From simple savings techniques to more in-depth topics like taxes and investments – it’s really never too early to start talking about money. Sure, the topics might evolve as children age, but simply opening up the door for conversation is an important step. Check out these six lessons to get the ball rolling on foundational money lessons for your kids.
1. Money Must Be Earned
Simply handing money over does nothing to teach your children the value of money – it is important that they understand that you need to work for money. There are many ways to allow your children to earn money at home – from chores to grades, it’s really up to you.
2. How to Spend Within Their Needs
This is probably the single most important money lesson anyone can learn. If someone can spend within their means, they’re flexible when salaries fluctuate or have savings if salaries disappear altogether.
3. Invite Them to See You Spend Money
Invite your kids to the table when you’re budgeting, going through bills or clipping coupons. Then take them shopping with you to include them in the purchasing process. Ask them to check prices for you and ask for their opinion when choosing between products – it will make them feel important and let them see how an adult makes purchasing decisions in the real world.
4. How to Spend Their Own Money
Yes, this includes things that you think they shouldn’t spend their money on. Giving them the freedom to make purchases will give them a sense of ownership and will teach them the value of their money. Making mistakes is probably the best way to learn, so don’t be too critical if they spend months’ worth of allowance on something they’ll forget about in a week or two.

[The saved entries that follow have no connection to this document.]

Calculated properties

palladium gold telluride (Pd5Au2Te) in C2/m, Ag dopant on a Pd site (Ag_Pd) (next to 8 Pd and 4 Te), 1 in 20 by GGA-PBEsol → average DOS within approximately ±0.4 eV of the Fermi level 0.600 states/eV per atom
Zr4Ti4Cu3Ag in I4mm by GGA-PBEsol → average DOS within approximately ±0.4 eV of the Fermi level 0.920 states/eV per atom, shear modulus (VRH average) 40.98 GPa, VRH Young's modulus 110.4 GPa, maximum phonon frequency at Γ (simulation cell) 284.8 cm⁻¹, Hill-averaged Poisson ratio 0.347, speed of sound (longitudinal, polycrystalline) 5.051 km s⁻¹
Co3Ni2Cu5 in P3m1 by OFR2 → average DOS within approximately ±0.4 eV of the Fermi level 0.715 states/eV per atom, spin polarization ratio near the Fermi energy -52.34 %, maximum atom-resolved spin moment 1.760 μB
Y8C3NS4 in R-3m by GGA-PBEsol → average DOS within approximately ±0.4 eV of the Fermi level 0.145 states/eV per atom
NiO in Fm-3m, Zn substituting for Ni, 1 in 16 by r²SCAN (remark: not the ground state; doubtful: two programs disagree under PBEsol) → average DOS within approximately ±0.4 eV of the Fermi level 0.016 states/eV per atom, net μ_spin per cell 30 μB, maximum atom-resolved spin moment 1.695 μB
intermetallic LaNi2In in Pmma by r²SCAN+SOC → average DOS within approximately ±0.4 eV of the Fermi level 0.647 states/eV per atom
iron platinum palladium silicide (Fe2PtPdSi2) in P4mm, Mn dopant on a Fe site (Mn_Fe), 1 in 8 by GGA-PBEsol → average DOS within approximately ±0.4 eV of the Fermi level 0.655 states/eV per atom, spin polarization ratio near the Fermi energy -57.07 %, net μ_spin per cell 14.35 μB, maximum atom-resolved spin moment 2.367 μB
HfZr3CN3 in P4mm, neutral Zr-on-Hf antisite, 32-atom cell by HSE → average DOS within approximately ±0.4 eV of the Fermi level 0.247 states/eV per atom
A15 Nb3Sn in Pm-3n, Sb dopant on a Nb site (Sb_Nb), 1 in 24 by OFR2 → average DOS within approximately ±0.4 eV of the Fermi level 0.924 states/eV per atom
intermetallic Au2Bi3 in P63/mmc by HSE → average DOS within approximately ±0.4 eV of the Fermi level 0.334 states/eV per atom
yttrium zirconium nitride (YZr2N3) in I4/mmm by HSE → average DOS within approximately ±0.4 eV of the Fermi level 0.217 states/eV per atom
TiMoS2Se2 in P3m1 by r²SCAN → average DOS within approximately ±0.4 eV of the Fermi level 0.262 states/eV per atom
LaCo2BP in I4mm, K substituting for La, 1 in 5 by GGA-PBEsol → average DOS within approximately ±0.4 eV of the Fermi level 0.573 states/eV per atom
Y2Ni4CuAs3 in P-4m2, neutral Ni vacancy (site 2 of 3), 30-atom cell by HSE → average DOS within approximately ±0.4 eV of the Fermi level 0.327 states/eV per atom
MgNiSi in I4/mmm by HSE12s → average DOS within approximately ±0.4 eV of the Fermi level 0.305 states/eV per atom
Y4CS3 in I4/mmm, Cl dopant on a S site (Cl_S) (site 1 of 2), 1 in 12 by HISS → average DOS within approximately ±0.4 eV of the Fermi level 0.261 states/eV per atom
Calculations on Cs2SiBrI5 in I4mm, #107 with r2SCAN yield a theoretical bandgap energy of 0.63 eV.
With PBE, we obtain for In6P5As in P3m1, #156 a theoretical bandgap energy of 0.18 eV.
With LDA, we obtain for ZrS2 in P4_2/nmc, #137 a theoretical bandgap energy of 0.70 eV. Experimentally, ZrS2 (C6, P-3m1) has a band gap of 1.68 eV (indirect).
Calculations on a sheet of Sb2Se2Te (-1.6% biaxial strain in its plane) with HSE06@PBE yield a theoretical bandgap energy of 1.08 eV.
Calculations on Sn5SiGe6 in P3m1 (+2% biaxial strain in the (11-20) plane) with PBE yield a theoretical bandgap energy of 0.00 eV.
Calculations on chalcopyrite AgGaSe2 (biaxially strained by +4.5% in the (001) plane) with PBEsol yield a theoretical bandgap energy of 0.16 eV. In the lab, unstrained AgGaSe2 (chalcopyrite, I-42d) shows a band gap of 1.8 eV (298 K, direct).
Calculations on PdNiSi2 in Pmn2_1, #31 (+3.6% shear, axes [001] and [100]) with r2SCAN yield a theoretical bandgap energy of 0.00 eV.
Calculations on LiScS2 in R-3m, #166 (biaxially strained by -3% in the (0001) plane) with HSE06 yield a theoretical bandgap energy of 2.06 eV.
Calculations on rocksalt NaBr in Fm-3m, #225 (biaxially strained by +0.75% in the (111) plane) with PBE+SOC yield a theoretical bandgap energy of 4.00 eV. When unstrained NaBr (NaCl structure, Fm-3m) is measured, the band gap is 7.5 eV.
With PBE, we obtain for Cd2ZnSe3 in Imm2, #44 a theoretical bandgap energy of 0.62 eV. As measured, Cd2ZnSe3 (alloy, P63mc) has a band gap of 1.99 eV (295 K, photoluminescence).
With HSE06@PBE, we obtain for Cs2CdSe2O6 in R-3m (-1.5% biaxial strain in the (10-10) plane) a theoretical bandgap energy of 5.56 eV.
Calculations on Sr2H2ClBr in P4mm, #99 with HSE06@PBE yield a theoretical bandgap energy of 5.05 eV.
With MS2, we obtain for In4Ga4P5As3 in Cm (+1.6% uniaxial strain along [010], other dimensions held) a theoretical bandgap energy of 0.56 eV.
With HSE06@PBE, we obtain for AlBN2 in P3m1, #156 (+4.5% (0001) biaxial strain, out-of-plane dimension fixed) a theoretical bandgap energy of 5.54 eV.
With rev-vdW-DF2, we obtain for Ga2NCl in P-6m2, #187 (at p = 2 GPa) a theoretical bandgap energy of 0.00 eV.
With PBE+D3(BJ), we obtain for CdMgZn2Te4 in Pmm2, #25 (ε_[010] = +1.5%, uniaxial) a theoretical bandgap energy of 1.30 eV.
Calculations on an atomically thin sheet of TlGaSeTe with rSCAN yield a theoretical bandgap energy of 1.60 eV.
With PBE, we obtain for Pb2HfSnO6 in Pmm2, #25 a theoretical bandgap energy of 2.75 eV.
With PBE, we obtain for In3GaO6 in R3, #146 (-3% (0001) biaxial strain, out-of-plane dimension fixed) a theoretical bandgap energy of 1.58 eV.
Calculations on AlIn3As4 in P-43m, #215 with PBE+D4+SOC yield a theoretical bandgap energy of 0.00 eV.
With PBEsol, we obtain for Mg4TeO7 in F-43m, #216 (biaxially strained by -1.2% in the (001) plane) a theoretical bandgap energy of 0.72 eV.
With LDA, we obtain for AlScTa2O8 in P2, #3 (at p = 4 GPa) a theoretical bandgap energy of 3.64 eV.
Calculations on Al2SbAs in R3m, #160 (biaxially strained by -2.4% in the (0001) plane) with PBEsol yield a theoretical bandgap energy of 0.49 eV.
Calculations on NbTaRuCo5 in Pmm2, #25 (at p = 7.5 GPa) with PBEsol yield a theoretical bandgap energy of 0.00 eV.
{"compound": "FrNa2LiCu2P2", "space_group": "C2/m", "method": "r²SCAN", "remark": "doubtful: the cell and its end members may not have kept one structure", "enthalpy of mixing ΔH_mix from the R-3m end members FrNa₂Cu₃P₂ and FrNa₂Li₃P₂ [meV per atom]": -19.11}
DFT results

## amorphous Sn66Zn29Si5 oxide
r2SCAN+rVV10 results
remark: a learned potential made the glass
dens.: 6.14 g/cm³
First-principles data

r²SCAN-D4//ωB97X-D3(BJ) run on gaseous RhCp, name: (cyclopentadienyl)rhodium (remark: not checked against measurements) finished: vertical ionization energy = 6.65 eV, adiabatic ionization energy = 6.48 eV, vertical electron affinity = 0.77 eV, adiabatic electron affinity = 0.78 eV, anion vertical detachment energy = 0.83 eV
B2GP-PLYP-D3(BJ)//ωB97X-D3(BJ) run on gaseous Ti(OH)4, name: tetrahydroxotitanium (remark: not checked against measurements) finished: vertical ionization energy = 11.45 eV, adiabatic ionization energy = 10.34 eV, adiabatic electron affinity = 0.32 eV, anion vertical detachment energy = 1.14 eV
PBE0-D3(BJ)//ωB97X-D3(BJ) run on gaseous MnMe(CO), name: carbonyl(methyl)manganese (remark: not checked against measurements; a structure keeps a stray imaginary mode) finished: vertical ionization energy = 7.16 eV, adiabatic ionization energy = 6.60 eV, vertical electron affinity = 0.57 eV, adiabatic electron affinity = 0.60 eV
ωB97M-V//ωB97X-D3(BJ) run on gaseous BBr3(CO), name: tribromo(carbonyl)boron (remark: not checked against measurements) finished: vertical ionization energy = 10.20 eV, adiabatic ionization energy = 9.80 eV, vertical electron affinity = 0.71 eV, adiabatic electron affinity = 1.85 eV, anion vertical detachment energy = 3.10 eV
PBE0-D3(BJ)//ωB97X-D3(BJ) run on gaseous SiMe3(NC4H8), name: trimethyl(pyrrolidino)silane (remark: not checked against measurements) finished: vertical ionization energy = 7.75 eV, adiabatic ionization energy = 7.07 eV
B2GP-PLYP-D3(BJ)//ωB97X-D3(BJ) run on gaseous Ni(CO)2(NH3), name: amminedicarbonylnickel (remark: not checked against measurements; the double hybrid and the other functionals disagree) finished: vertical ionization energy = 8.68 eV, adiabatic ionization energy = 8.25 eV
CCSD(T)//ωB97X-D3(BJ) run on gaseous Sn(O)H, name: hydridooxotin (remark: not checked against measurements) finished: vertical ionization energy = 9.61 eV, adiabatic ionization energy (the cation is rearranged) = 4.72 eV, vertical electron affinity = 2.36 eV, adiabatic electron affinity = 2.45 eV, anion vertical detachment energy = 2.47 eV
B2GP-PLYP-D3(BJ)//ωB97X-D3(BJ) run on gaseous TaFCl2, name: dichlorofluorotantalum (remark: not checked against measurements; a ground state's spin is unsure) finished: vertical ionization energy = 7.80 eV, adiabatic ionization energy = 7.69 eV, vertical electron affinity = 1.04 eV, adiabatic electron affinity = 1.20 eV
ωB97M-V//ωB97X-D3(BJ) run on gaseous BMe2(iPr), name: isopropyldimethylborane finished: vertical ionization energy = 9.95 eV, adiabatic ionization energy = 8.90 eV
r²SCAN-D4//ωB97X-D3(BJ) run on gaseous BrO2, name: bromine dioxide (remark: not checked against measurements) finished: vertical ionization energy = 10.49 eV, adiabatic ionization energy = 10.48 eV, vertical electron affinity = 1.85 eV, adiabatic electron affinity = 2.20 eV, anion vertical detachment energy = 2.24 eV
r²SCAN-D4//ωB97X-D3(BJ) run on gaseous GeH3(OtBu), name: (tert-butoxy)germane (remark: not checked against measurements) finished: vertical ionization energy = 9.25 eV, adiabatic ionization energy = 8.78 eV
CCSD(T)//ωB97X-D3(BJ) run on gaseous c-C4H6F2, name: 1,1-difluorocyclobutane finished: vertical ionization energy = 11.56 eV, adiabatic ionization energy = 10.28 eV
{"compound": "Ra(NO3)2", "space_group": "Pa-3", "method": "HSE06", "computed minimum direct energy gap [eV]": 5.66}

5. Teach Them to Set Thoughtful Goals
If they have their eye set on a special item, help them set up a plan to set aside a doable amount of money each week in order to save up for it. Having a “pay yourself first” savings mentality will help them meet financial goals while still having enough money for whatever they know they’ll need to spend in the meantime. While it may not be too involved now, this process will set the groundwork for later planning that will serve them in the long run.
6. Encourage Their Questions
When your kids ask questions, it means that they’re engaged and trying to learn. If you need a moment to figure out your response, try asking them “why do you ask” in response. That way you can better understand where they’re coming from.
These lessons are just the start – what things do you consider most important when teaching kids about money management?